* **ASSIGNED TASK**:
According to the text on beach volleyball hand signals, what does the pointing finger indicate in the code for a line block?

* **EXCERPT TO READ**:
################

In baseball it’s a litany of hand movements from the dugout to the batter, in football it could be a raised leg or a tap on the side of a helmet in beach volley ball it’s all behind the back. I am speaking of the secret signals the players of these respective sports use to communicate during a match.

As you might imagine me and most of the male population of the world have become enamored with staring intently at Olympic beach volleyball matches to try and crack the code. Really, why else would we be staring so intently? Each teams signals are a little different but here is the basic consensus of what hands and fingers placed near the buttocks mean during a game.

Line Block
Scott Heavey/Getty Images

 

Two Hands Back, Fist Up, Finger Down: This is the code for a line block. The pointing finger indicates the direction the up player will direct the ball. That means the front player will aggressively challenge the return and try to direct the ball to one side of the court.  This also lets the back player know anything hit high is going to be their ball.

 

 

 

 

cross court block
Scott Heavey/Getty Images

 

Two Hands Back, Two Fingers Down: For many teams this is a cross court line block. That means the up player will attempt to intercept the ball right at the net and then drive the ball across the opposing teams court toward the sideline. This lets the back player know the ball, if returned, will most likely be coming to the wide side of the court.

################

* **AVAILABLE DATA**:

Relaxed structures: BaYCuNiO5

In BaYCuNiO5, one Cu atom in 4 was replaced by Fe or Ag. All runs used one cell of 36 atoms, in which the atoms and the lattice relaxed.

BaYCuNiO5 (P4mm), relaxed in r2SCAN:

################

* **PROBLEM SOLUTION**:
The direction the up player will direct the ball.